§ **About this task**: How do the lines below between the ones holding "A P atom occupying" and "Within DFT-PBE, a Zr2TiN3(001)", inclusive, read? Give them again exactly, with no other lines.

====== Record set

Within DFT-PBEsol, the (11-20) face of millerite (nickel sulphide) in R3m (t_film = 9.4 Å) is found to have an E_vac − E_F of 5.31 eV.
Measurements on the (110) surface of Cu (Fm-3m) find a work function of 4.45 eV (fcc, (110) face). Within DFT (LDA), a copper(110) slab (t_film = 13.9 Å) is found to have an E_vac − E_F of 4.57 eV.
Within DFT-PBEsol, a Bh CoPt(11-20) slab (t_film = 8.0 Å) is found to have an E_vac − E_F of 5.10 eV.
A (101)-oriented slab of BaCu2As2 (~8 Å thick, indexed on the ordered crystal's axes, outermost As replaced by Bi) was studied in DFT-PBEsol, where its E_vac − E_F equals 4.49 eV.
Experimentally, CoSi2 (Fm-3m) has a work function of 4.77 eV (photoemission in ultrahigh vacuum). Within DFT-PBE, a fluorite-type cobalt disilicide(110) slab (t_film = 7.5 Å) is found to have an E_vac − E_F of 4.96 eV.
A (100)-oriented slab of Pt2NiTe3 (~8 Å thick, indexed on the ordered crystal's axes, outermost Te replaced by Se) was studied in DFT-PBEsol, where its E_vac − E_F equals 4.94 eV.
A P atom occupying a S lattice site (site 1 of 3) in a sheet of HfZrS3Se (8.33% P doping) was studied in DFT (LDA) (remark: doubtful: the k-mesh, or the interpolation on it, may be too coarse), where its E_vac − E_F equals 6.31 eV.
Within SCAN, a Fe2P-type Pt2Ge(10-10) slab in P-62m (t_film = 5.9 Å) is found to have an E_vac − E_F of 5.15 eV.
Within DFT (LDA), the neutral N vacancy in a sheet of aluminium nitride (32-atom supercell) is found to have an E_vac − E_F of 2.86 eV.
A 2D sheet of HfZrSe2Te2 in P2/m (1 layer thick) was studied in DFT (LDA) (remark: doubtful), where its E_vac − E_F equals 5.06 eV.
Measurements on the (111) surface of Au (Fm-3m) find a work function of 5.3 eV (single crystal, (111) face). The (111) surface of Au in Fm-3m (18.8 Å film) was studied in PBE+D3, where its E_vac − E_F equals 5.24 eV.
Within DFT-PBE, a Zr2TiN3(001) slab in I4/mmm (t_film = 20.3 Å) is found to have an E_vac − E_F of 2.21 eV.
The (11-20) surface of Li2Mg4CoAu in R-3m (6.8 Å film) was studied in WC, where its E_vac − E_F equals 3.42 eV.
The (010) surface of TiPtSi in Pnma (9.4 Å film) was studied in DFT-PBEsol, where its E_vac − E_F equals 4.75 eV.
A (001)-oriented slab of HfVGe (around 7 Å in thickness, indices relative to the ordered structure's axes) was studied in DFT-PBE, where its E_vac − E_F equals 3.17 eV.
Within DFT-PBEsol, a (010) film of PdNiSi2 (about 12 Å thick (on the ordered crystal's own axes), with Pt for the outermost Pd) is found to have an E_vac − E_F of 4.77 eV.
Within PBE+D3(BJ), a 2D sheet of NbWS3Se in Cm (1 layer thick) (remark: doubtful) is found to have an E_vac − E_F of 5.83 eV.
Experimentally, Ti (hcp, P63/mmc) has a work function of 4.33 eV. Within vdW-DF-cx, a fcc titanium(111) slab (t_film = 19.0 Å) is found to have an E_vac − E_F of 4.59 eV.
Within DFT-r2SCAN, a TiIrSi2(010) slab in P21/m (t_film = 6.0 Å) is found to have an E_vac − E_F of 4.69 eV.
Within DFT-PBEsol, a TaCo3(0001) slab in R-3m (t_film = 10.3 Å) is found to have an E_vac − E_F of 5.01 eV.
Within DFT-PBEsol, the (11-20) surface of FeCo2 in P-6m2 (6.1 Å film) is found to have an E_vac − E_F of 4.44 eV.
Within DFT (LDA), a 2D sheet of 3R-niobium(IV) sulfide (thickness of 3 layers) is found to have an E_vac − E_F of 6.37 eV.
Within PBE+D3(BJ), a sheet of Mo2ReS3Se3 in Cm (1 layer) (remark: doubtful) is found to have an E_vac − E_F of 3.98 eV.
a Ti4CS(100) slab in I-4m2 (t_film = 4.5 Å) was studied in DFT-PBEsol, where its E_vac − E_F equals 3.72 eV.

============

§ **Solution**:
A P atom occupying a S lattice site (site 1 of 3) in a sheet of HfZrS3Se (8.33% P doping) was studied in DFT (LDA) (remark: doubtful: the k-mesh, or the interpolation on it, may be too coarse), where its E_vac − E_F equals 6.31 eV.
Within SCAN, a Fe2P-type Pt2Ge(10-10) slab in P-62m (t_film = 5.9 Å) is found to have an E_vac − E_F of 5.15 eV.
Within DFT (LDA), the neutral N vacancy in a sheet of aluminium nitride (32-atom supercell) is found to have an E_vac − E_F of 2.86 eV.
A 2D sheet of HfZrSe2Te2 in P2/m (1 layer thick) was studied in DFT (LDA) (remark: doubtful), where its E_vac − E_F equals 5.06 eV.
Measurements on the (111) surface of Au (Fm-3m) find a work function of 5.3 eV (single crystal, (111) face). The (111) surface of Au in Fm-3m (18.8 Å film) was studied in PBE+D3, where its E_vac − E_F equals 5.24 eV.
Within DFT-PBE, a Zr2TiN3(001) slab in I4/mmm (t_film = 20.3 Å) is found to have an E_vac − E_F of 2.21 eV.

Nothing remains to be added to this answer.